The four month Summer of Weather Code project has drawn to a close. The codebase can be found on Github here. The process has been hugely informative and incredibly fun.

ESoWC: The Pipeline

Our Summer in Numbers

Gabi and I have been writing code together almost every day from June through to the end of August. Some of the numbers speak for themselves.

We have made 131 commits to Master branch. These have all been Squash and Merge commits and so the number of total commits is at least 10x bigger than that number.

We have written 18,544 lines of Python code including 181 unit tests! These are all run automatically using Travis Continuous Integration. For me, as a PhD student with no experience in software engineering this has been a massive learning curve. The ability to develop a complex code-base as part of a team has been made possible by learning about unit testing. Luckily, there are no statistics (yet) on how many of my / Gabi’s tests passed because I had ALOT of failing tests…

In order to work together over national borders and time zones we used Slack to stay in contact. We sent over 15,600 Slack messages just to each other!

ESoWC by Numbers

What have we learned?

ESoWC: Learnings

Working with climate data can be really messy! Having large multi-dimensional arrays can cause memory issues both in terms of storage and processing. We probably required slightly bigger computers to run the experiments that we wanted to. Machine learning tools are well suited to working with these multi-dimensional arrays however, ensuring that the tensor indices align can be a challenge. Luckily tools like xarray make working with these multi-dimensional datasets much simpler!

Software development techniques can really help scientists! By working with Gabi I have learned so much about writing good code. By using static typing, working with GitHub, and having unit tests run through continuous integration, these processes really help avoid pain in the future and make it easy to build out functionality.

Working at the interface of climate science and machine learning can lead to really interesting questions and answers. We were focused on producing accurate predictions of vegetation health and interpreting the importance of different input features. However, once you begin to look for applications of Machine Learning in Climate Sciences a whole world of possibilities opens up. These range from improving parameterisations, to learning symbolic representations of a dynamical system from data.

What next?

We have built something that we can be incredibly proud of. However, as with all good projects there is a lot left to do!

The future roadmap can be split into three components. Algorithms, the Pipeline itself and Experiments.

Algorithms

It would be great to implement a convolutional neural network to better account for spatial structures in the model. This would allow us to test whether the remaining error is reduced by accounting for spatial covariability.

I would also like to implement gradient boosted regression trees. They are useful baseline models that tend to work very well out of the box. The reason we did not implement them earlier is that we were unable to read our data into memory.

Pipeline

We have the functionality to run the pipeline at different temporal scales. We have currently run it at a monthly timescale because this reduced our data requirements. However, I want to test the pipeline for daily timesteps in order to prove its efficacy at shorter lead times.

Experiments

Finally, we want to experiment with different target datasets and incorporate the dynamical forecast data. Choosing a different target dataset (SHOULD) be relatively straightforward.

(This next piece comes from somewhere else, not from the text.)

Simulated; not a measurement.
{"formula": "CeGaSbO6", "space_group": "P-31c", "property": "relaxed structure and formation energy", "method": {"name": "r²SCAN", "program": "dft", "known_error": "On oxides and halides in our tests, it missed measured formation enthalpies by 0.07 eV per atom and volumes by 1% on average. Its competing phases and elements may have used any of our builds. Put on one zero, their energies agreed within 0.13 meV per atom in nine of ten, but about one magnetic run in fifty ended in another state."}, "notes": ["A learned potential took the relaxation's first steps, and DFT finished it. No distortion of lower symmetry was looked for, except any that an order of spins or orbitals brings, so the crystal may be unstable against one.", "The values with spin–orbit coupling rest on a further run, with no atom moved. All the others leave it out.", "The hull is built from a list of measured and predicted phases of these elements, in the same method. Most of those were relaxed by a learned potential and then loosely by DFT, which in a few left the potential's cell as it was.", "Our list of phases has no other structure of this formula, so none was compared.", "The gap in r²SCAN is typically 20 to 30% too narrow, by our tests."], "structure": {"cell": {"a": 5.147, "c": 9.815}, "sites": [["Ce", "2b", 0, 0, 0], ["Ga", "2c", "1/3", "2/3", 0.25], ["Sb", "2d", "2/3", "1/3", 0.25], ["O", "12i", 0.0001, 0.3573, 0.6388]], "relaxed_in": "r²SCAN", "before_relaxation": {"source": "a calculated one from the Alexandria database", "space_group": "P-31c", "cell": {"a": 5.208, "c": 9.884}, "sites": [["Ce", "2b", 0, 0, 0], ["Ga", "2c", "1/3", "2/3", 0.25], ["Sb", "2d", "2/3", "1/3", 0.25], ["O", "12i", 0.0004, 0.3562, 0.638]]}}, "values": {"formation_energy_eV_per_atom": -2.392, "energy_above_hull_meV_per_atom": 46, "cohesive_energy_eV_per_atom": 5.33, "band_gap_eV": 1.86, "gap_is_direct": false, "least_direct_gap_eV": 1.88, "density_g_per_cm3": 6.31, "volume_Å3_per_atom": 12.51, "magnetic_order": "none", "formation_energy_with_spin_orbit_eV_per_atom": -2.389, "band_gap_with_spin_orbit_eV": 1.77, "least_direct_gap_with_spin_orbit_eV": 1.77, "dimensions_of_bonding": 3, "is_polar": false, "nearest_neighbours_Å": {"Ga–O": 1.98, "Sb–O": 1.98, "Ce–O": 2.29}, "neighbours": {"Ce": "6 O at 2.29 Å [CeO₆ octahedron]", "Ga": "6 O at 1.98 Å [GaO₆ octahedron, angles 83 to 93°]", "Sb": "6 O at 1.98 Å [SbO₆ octahedron, angles 83 to 93°]", "O": "1 Sb at 1.98 Å, 1 Ga at 1.98 Å (Sb–O–Ga 97°) and 1 Ce at 2.29 Å"}, "shortest_distances_of_other_pairs_Å": {"Ga–Sb": 2.97, "Ce–Ga": 3.85, "Ce–Sb": 3.85}, "lowest_mixture_of_other_formulas": [{"formula": "GaSbO4", "space_group": "I4_1md", "share_of_atoms": 0.667, "formation_energy_eV_per_atom": -1.797, "structure_is_from": "OQMD"}, {"formula": "CeO2", "space_group": "Fm-3m", "share_of_atoms": 0.333, "formation_energy_eV_per_atom": -3.718, "structure_is_from": "the Materials Project"}], "energy_above_that_mixture_meV_per_atom": 46}, "notes_on_the_results": {"notes": ["Through its 6 O, Ce shares corners with 6 Ga and 6 Sb. Through its 6 O, Ga shares edges with 3 Sb, and corners with 6 Ce. Through its 6 O, Sb shares edges with 3 Ga, and corners with 6 Ce.", "The formation energy is relative to fcc Ce, α-Ga, rhombohedral Sb and O₂ molecules.", "No moments survive from a start with parallel spins.", "The band gap is indirect, from a point near k = (0.25, 0, 0) to a point near k = (0.66, −0.33, 0.35). The least direct gap lies at a point near k = (0.25, 0.04, 0.07). Here k is in the reciprocal axes of the conventional cell."]}, "run_times": {"relaxation_and_ground_state": ["The learned potential PET-MAD, first guess at the structure, which DFT may not use (18 atoms): 16 s on 4 vCPUs (AMD EPYC).", "r²SCAN single point, 3 runs (18 atoms): from 11 s (32 k-points) to 25 s (48 k-points, spin-polarised) on 4 vCPUs (Intel Xeon), summing to 56 s.", "r²SCAN relaxation (18 atoms, 48 k-points, 4 steps): 15 s on 4 vCPUs (Intel Xeon).", "r²SCAN single point with band energies (18 atoms, 48 k-points, bands at 53 k-points): 7 s on 16 vCPUs (Intel Xeon).", "r²SCAN single point with band energies (18 atoms, 48 k-points, bands at 25 k-points): 20 s on 4 vCPUs (Intel Xeon).", "r²SCAN+SOC single point with band energies (18 atoms, 32 k-points, bands at 12 k-points): 5 s on 16 vCPUs (AMD EPYC).", "Together these used 10 vCPU-minutes."]}}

Working with the seasonal forecast data from S5 might prove a tougher challenge. It was something we were aware of and the pipeline has the ability to use the data. However, the functionality was never properly tested and so that will likely require some work.

Ultimately, I hope to continue to use the pipeline to produce papers for my PhD. I am confident that it is a really useful tool for answering a variety of questions. This also means that I can continue to contribute to it!

Thanks to you!

A final few words of thanks. Thanks to my supervisors Simon and Steve for their patience and interest in the project. Thank you to ECMWF, Copernicus and our mentors, Julia, Claudia, Stefan and Shaun. The Summer of Weather Code project has been a massive learning curve and I am really excited to continue to develop the code and these relationships through my PhD.

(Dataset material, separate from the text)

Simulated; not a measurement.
{"formula": "Ag2Nb(S2)(P2S6)", "space_group": "Pnma", "property": "relaxed structure and ground state", "method": {"name": "SCAN", "program": "VASP 6.6.1", "in_general": "The crystal is relaxed with density functional theory in VASP, a plane-wave PAW code, using SCAN, a meta-GGA functional, with spin. DFT starts from a learned potential's guess (PET-MAD or PET-OMat) where that lies near the starting structure, and from the starting structure too where the guess goes far. A few collinear magnetic orders are tried wherever a moment survives, and the relaxation keeps the starting symmetry unless such an order lowers it. All this is at 0 K, for perfectly ordered crystals, without zero-point energy, spin–orbit coupling, a Hubbard U or long-range dispersion forces. VASP gives the energies, forces and stresses, and our own optimiser moves the atoms and the cell, with the stress corrected for the finite cutoff."}, "structure": {"cell": {"a": 12.32, "b": 26.6, "c": 6.788}, "sites": [["Ag", "8d", 0.0797, 0.0543, -0.0034], ["Ag", "8d", 0.1574, 0.0393, 0.5493], ["Nb", "8d", 0.1391, 0.6961, 0.9763], ["P", "8d", 0.1133, 0.6065, 0.319], ["P", "8d", 0.1655, 0.6073, 0.6357], ["S", "4c", 0.0271, 0.25, 0.0476], ["S", "4c", 0.1948, 0.25, 0.5053], ["S", "4c", 0.2901, 0.25, 0.7469], ["S", "4c", 0.4334, 0.25, 0.2085], ["S", "8d", 0.0141, 0.6645, 0.2617], ["S", "8d", 0.029, 0.6212, 0.7903], ["S", "8d", 0.0379, 0.5382, 0.292], ["S", "8d", 0.2485, 0.5412, 0.6819], ["S", "8d", 0.2364, 0.1659, 0.1876], ["S", "8d", 0.2484, 0.6207, 0.1592]], "relaxed_in": "SCAN", "starting_structure": "a measured one from the Crystallography Open Database", "before_relaxation": {"space_group": "Pnma", "cell": {"a": 12.219, "b": 26.372, "c": 6.752}, "sites": [["Ag", "8d", 0.0848, 0.0546, 0.0133], ["Ag", "8d", 0.1493, 0.0437, 0.5078], ["Nb", "8d", 0.1325, 0.6956, 0.9667], ["P", "8d", 0.1068, 0.6064, 0.3074], ["P", "8d", 0.1576, 0.6071, 0.6257], ["S", "4c", 0.0351, 0.25, 0.0604], ["S", "4c", 0.2002, 0.25, 0.4996], ["S", "4c", 0.2977, 0.25, 0.7404], ["S", "4c", 0.4388, 0.25, 0.1957], ["S", "8d", 0.005, 0.6645, 0.251], ["S", "8d", 0.0188, 0.6228, 0.7765], ["S", "8d", 0.0309, 0.5375, 0.2804], ["S", "8d", 0.2346, 0.5393, 0.6737], ["S", "8d", 0.2417, 0.1659, 0.1764], ["S", "8d", 0.2434, 0.6213, 0.1479]]}}, "values": {"volume_Å3_per_atom": 21.39, "density_g_per_cm3": 3.74, "formation_energy_eV_per_atom": -0.483, "band_gap_eV": 1.91, "least_direct_gap_eV": 1.94, "magnetic_order": "none"}, "measured": ["The calculation began from the structure of COD 1509676 (Wu and Bensch, Journal of Solid State Chemistry, 2008, doi:10.1016/j.jssc.2008.11.017)."], "notes_on_the_results": {"notes": ["Relaxed Ag₂Nb(S₂)(P₂S₆): space group Pnma, 104 atoms in the primitive cell, 21.39 Å³ per atom, 3.74 g/cm³", "Neighbours: Ag1 has 4 S (3 at 2.47 to 2.66 and 1 at 3.22 Å) and 1 Ag at 3.21 Å [AgS₄, with angles of 73 to 151°; 2 more S at 3.58 to 3.61 Å]. Ag2 has 5 S at 2.57 to 3.08 Å and 1 Ag at 3.21 Å. Nb has 8 S at 2.48 to 2.72 Å and 1 Nb at 2.87 Å. P1 and P2 have 3 S at 2.01 to 2.06 Å and 1 P at 2.24 Å. S1, S2, S3 and S4 have 1 S at 2.02 Å and 2 Nb at 2.48 to 2.51 Å. S5 and S9 have 1 P at 2.01 Å and 1 Nb at 2.61 to 2.62 Å (P–S–Nb 91 to 92°). S6 and S10 have 1 P at 2.02 Å, 1 Ag at 2.57 to 2.66 Å and 1 Nb at 2.72 Å. S7 has 1 P at 2.05 Å and 4 Ag (2 at 2.47 to 2.64 and 2 at 3.08 to 3.22 Å). S8 has 1 P at 2.06 Å and 3 Ag (1 at 2.49, 1 at 2.58 and 1 at 2.75 Å). The shortest Ag–P distance is 3.49 Å.", "DFT ends in this structure from the starting structure.", "Formation energy: −0.483 eV per atom, from fcc Ag (space group Fm-3m), bcc Nb (space group Im-3m), black P (space group Cmce; measured enthalpies usually start from red P or else from white P, which lies higher) and orthorhombic S₈ (space group Fddd).", "Magnetism: no moments survive from a start with parallel spins.", "Band gap (SCAN): 1.91 eV, indirect, from Γ to a point near k = (0, 0, 0.17). At their nearest, the two edges' k-points lie 0.15 Å⁻¹ apart. The least direct gap is 1.94 eV, at Γ. Here k is in the reciprocal axes of the conventional cell."]}, "run_times": {"this_calculation": ["The learned potential PET-MAD, first guess at the structure, which DFT may not use (104 atoms): 31 s on 4 vCPUs (AMD EPYC).", "VASP, SCAN single point, unfinished (104 atoms, 4 k-points, spin-polarised, light settings): 6.0 h on 16 vCPUs (Intel Xeon).", "VASP, SCAN single point, 2 runs (104 atoms): 90 min (12 k-points) and 3.5 h (4 k-points, spin-polarised, light settings) on 16 vCPUs (AMD EPYC).", "The learned potential PET-OMat, finite-difference Hessian to precondition DFT's relaxation, 2 runs (104 atoms): 22 to 32 s each on 4 vCPUs (AMD EPYC).", "VASP, SCAN relaxation, 2 runs (104 atoms, 4 k-points): 70 min (4 steps) and 3.2 h (10 steps) on 32 vCPUs (AMD EPYC).", "VASP, SCAN single point with band energies (104 atoms, 6 k-points, bands at 45 k-points): 4.4 h on 32 vCPUs (AMD EPYC).", "Together these used 456 vCPU-hours."]}}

Finally, thanks to Gabi my project partner. I was lucky to have met Gabi and been able to work with him over this time period. Our skills were incredily complementary and I now know what it means to be part of a successful team. We had constant discussions about our ideas and how to implement different parts of the pipeline but ultimately we were both committed and gave sufficient time to the project to see it flourish. I couldn’t have hoped for a better person to be working with. I hope that we can continue to work together in some capacity and wish him the best of luck with his new job in Cambodia at Okra Solar.